§ YOUR OBJECTIVE:
In full and without edits, write out the data that follows.

━━━━━ RECORDED DATA ━━━━━

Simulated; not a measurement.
{"formula": "SrRh2Sn2", "space_group": "I4/mmm", "property": "plasma frequency and Fermi velocity", "method": {"name": "r²SCAN", "program": "The DFT code and BoltzTraP2 26.3.1", "known_error": "In our tests on 28 metals, its plasma frequencies missed the measured ones by 13% in the median and were mostly too high, most of all in the magnets Fe and FeSn, at 1.7 and 2.6 times the measured."}, "notes": ["BoltzTraP2 interpolated the bands from 180 irreducible k-points. The sums over the Fermi surface are at 300 K, without spin–orbit coupling. The plasma frequency is Drude's, unscreened. All electrons are taken to have one mean free path λ, which isn't calculated. Correlations that make electrons heavier are left out."], "structure": {"cell": {"a": 4.434, "c": 11.542}, "sites": [["Sr", "2a", 0, 0, 0], ["Rh", "4d", 0, 0.5, 0.25], ["Sn", "4e", 0, 0, 0.3677]], "relaxed_in": "r²SCAN", "starting_structure": "a calculated one from the Open Quantum Materials Database"}, "values": {"plasma_frequency_eV": 3.88, "rms_fermi_velocity_1e5_m_per_s": 6.36, "resistivity_times_mean_free_path_1e-16_ohm_m2": 21.8, "lowest_plasma_frequency_eV": 3.43, "highest_plasma_frequency_eV": 4.64, "resistivity_times_mean_free_path_along_best_axis_1e-16_ohm_m2": 18.1, "resistivity_times_mean_free_path_along_worst_axis_1e-16_ohm_m2": 24.2}, "ground_state": {"method": "r²SCAN", "program": "dft", "energy_above_hull_meV_per_atom": 7, "magnetic_order": "none"}, "notes_on_the_results": {"notes": ["The plasma frequency is 3.43 eV in the ab plane and 4.64 along c, with a root mean square of 3.88. On their own k-mesh, these sums have 0.32 states per eV and atom at the Fermi level.", "The resistivity times λ is 24.2 × 10⁻¹⁶ Ω m² in the ab plane and 18.1 along c, with a harmonic mean of 21.8.", "The remaining notes are on the crystal's structure and ground state.", "The crystal lies 7 meV per atom above another structure of this formula, one from OQMD in space group P4/nmm."]}, "run_times": {"this_property": ["r²SCAN single point with band energies, 3 runs (5 atoms, 400 k-points): from 12 s (bands at 87 k-points) to 26 s (bands at 320 k-points) on 4 vCPUs, summing to 54 s.", "BoltzTraP2, band interpolation and Boltzmann transport, 2 runs (5 atoms, 6 bands): 6 s (87 irreducible k-points) and 6 s (180 irreducible k-points) on 4 vCPUs (AMD EPYC).", "Together these used 4.4 vCPU-minutes."]}}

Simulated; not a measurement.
{"formula": "Pd7In", "space_group": "I4/mmm", "property": "Bader charges", "method": {"name": "r²SCAN, with Bader's analysis of the density", "program": "our DFT code", "known_error": "In our tests on over 100 crystals, our DFT code's and VASP's mean charges of an element differed by 0.01 e in the median, and by about 0.3 e at most, in perchlorates, where our DFT code's match a calculation with all the electrons."}, "notes": ["Sites are numbered by element in the order of the structure's list, and are given only where an element's atoms differ by 0.05 e or more.", "A Bader charge is not an oxidation state: in a salt it's usually smaller, and in an alloy it also counts how the atoms share the space.", "Our own script averages the atoms' charges, and gives any maximum of the density on a bond between two like atoms of a non-metal or metalloid to those atoms.", "Electrons between the atoms, as in an electride, count as an atom's unless the density has a maximum there."], "structure": {"cell": {"a": 3.944, "c": 15.863}, "sites": [["Pd", "2a", 0, 0, 0], ["Pd", "4e", 0, 0, 0.2495], ["Pd", "8g", 0, 0.5, 0.1263], ["In", "2b", 0, 0, 0.5]], "relaxed_in": "r²SCAN", "starting_structure": "a calculated one from the Alexandria database"}, "values": {"mean_charges_e": {"Pd": -0.13, "In": 0.89}, "charges_of_unlike_sites_e": {"Pd1": -0.25, "Pd2": -0.03, "Pd3": -0.14}, "mean_basin_volumes_Å3": {"Pd": 15.6, "In": 14.1}}, "ground_state": {"method": "r²SCAN", "program": "our DFT code", "energy_above_hull_meV_per_atom": 9, "magnetic_order": "none"}, "run_times": {"this_property": ["Our DFT code, r²SCAN single point with Bader charges (8 atoms, 800 k-points): 48 s on 4 vCPUs (Intel Xeon)."]}}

━━━━━

§ THE COMPLETED TASK:
Simulated; not a measurement.
{"formula": "SrRh2Sn2", "space_group": "I4/mmm", "property": "plasma frequency and Fermi velocity", "method": {"name": "r²SCAN", "program": "The DFT code and BoltzTraP2 26.3.1", "known_error": "In our tests on 28 metals, its plasma frequencies missed the measured ones by 13% in the median and were mostly too high, most of all in the magnets Fe and FeSn, at 1.7 and 2.6 times the measured."}, "notes": ["BoltzTraP2 interpolated the bands from 180 irreducible k-points. The sums over the Fermi surface are at 300 K, without spin–orbit coupling. The plasma frequency is Drude's, unscreened. All electrons are taken to have one mean free path λ, which isn't calculated. Correlations that make electrons heavier are left out."], "structure": {"cell": {"a": 4.434, "c": 11.542}, "sites": [["Sr", "2a", 0, 0, 0], ["Rh", "4d", 0, 0.5, 0.25], ["Sn", "4e", 0, 0, 0.3677]], "relaxed_in": "r²SCAN", "starting_structure": "a calculated one from the Open Quantum Materials Database"}, "values": {"plasma_frequency_eV": 3.88, "rms_fermi_velocity_1e5_m_per_s": 6.36, "resistivity_times_mean_free_path_1e-16_ohm_m2": 21.8, "lowest_plasma_frequency_eV": 3.43, "highest_plasma_frequency_eV": 4.64, "resistivity_times_mean_free_path_along_best_axis_1e-16_ohm_m2": 18.1, "resistivity_times_mean_free_path_along_worst_axis_1e-16_ohm_m2": 24.2}, "ground_state": {"method": "r²SCAN", "program": "dft", "energy_above_hull_meV_per_atom": 7, "magnetic_order": "none"}, "notes_on_the_results": {"notes": ["The plasma frequency is 3.43 eV in the ab plane and 4.64 along c, with a root mean square of 3.88. On their own k-mesh, these sums have 0.32 states per eV and atom at the Fermi level.", "The resistivity times λ is 24.2 × 10⁻¹⁶ Ω m² in the ab plane and 18.1 along c, with a harmonic mean of 21.8.", "The remaining notes are on the crystal's structure and ground state.", "The crystal lies 7 meV per atom above another structure of this formula, one from OQMD in space group P4/nmm."]}, "run_times": {"this_property": ["r²SCAN single point with band energies, 3 runs (5 atoms, 400 k-points): from 12 s (bands at 87 k-points) to 26 s (bands at 320 k-points) on 4 vCPUs, summing to 54 s.", "BoltzTraP2, band interpolation and Boltzmann transport, 2 runs (5 atoms, 6 bands): 6 s (87 irreducible k-points) and 6 s (180 irreducible k-points) on 4 vCPUs (AMD EPYC).", "Together these used 4.4 vCPU-minutes."]}}

Simulated; not a measurement.
{"formula": "Pd7In", "space_group": "I4/mmm", "property": "Bader charges", "method": {"name": "r²SCAN, with Bader's analysis of the density", "program": "our DFT code", "known_error": "In our tests on over 100 crystals, our DFT code's and VASP's mean charges of an element differed by 0.01 e in the median, and by about 0.3 e at most, in perchlorates, where our DFT code's match a calculation with all the electrons."}, "notes": ["Sites are numbered by element in the order of the structure's list, and are given only where an element's atoms differ by 0.05 e or more.", "A Bader charge is not an oxidation state: in a salt it's usually smaller, and in an alloy it also counts how the atoms share the space.", "Our own script averages the atoms' charges, and gives any maximum of the density on a bond between two like atoms of a non-metal or metalloid to those atoms.", "Electrons between the atoms, as in an electride, count as an atom's unless the density has a maximum there."], "structure": {"cell": {"a": 3.944, "c": 15.863}, "sites": [["Pd", "2a", 0, 0, 0], ["Pd", "4e", 0, 0, 0.2495], ["Pd", "8g", 0, 0.5, 0.1263], ["In", "2b", 0, 0, 0.5]], "relaxed_in": "r²SCAN", "starting_structure": "a calculated one from the Alexandria database"}, "values": {"mean_charges_e": {"Pd": -0.13, "In": 0.89}, "charges_of_unlike_sites_e": {"Pd1": -0.25, "Pd2": -0.03, "Pd3": -0.14}, "mean_basin_volumes_Å3": {"Pd": 15.6, "In": 14.1}}, "ground_state": {"method": "r²SCAN", "program": "our DFT code", "energy_above_hull_meV_per_atom": 9, "magnetic_order": "none"}, "run_times": {"this_property": ["Our DFT code, r²SCAN single point with Bader charges (8 atoms, 800 k-points): 48 s on 4 vCPUs (Intel Xeon)."]}}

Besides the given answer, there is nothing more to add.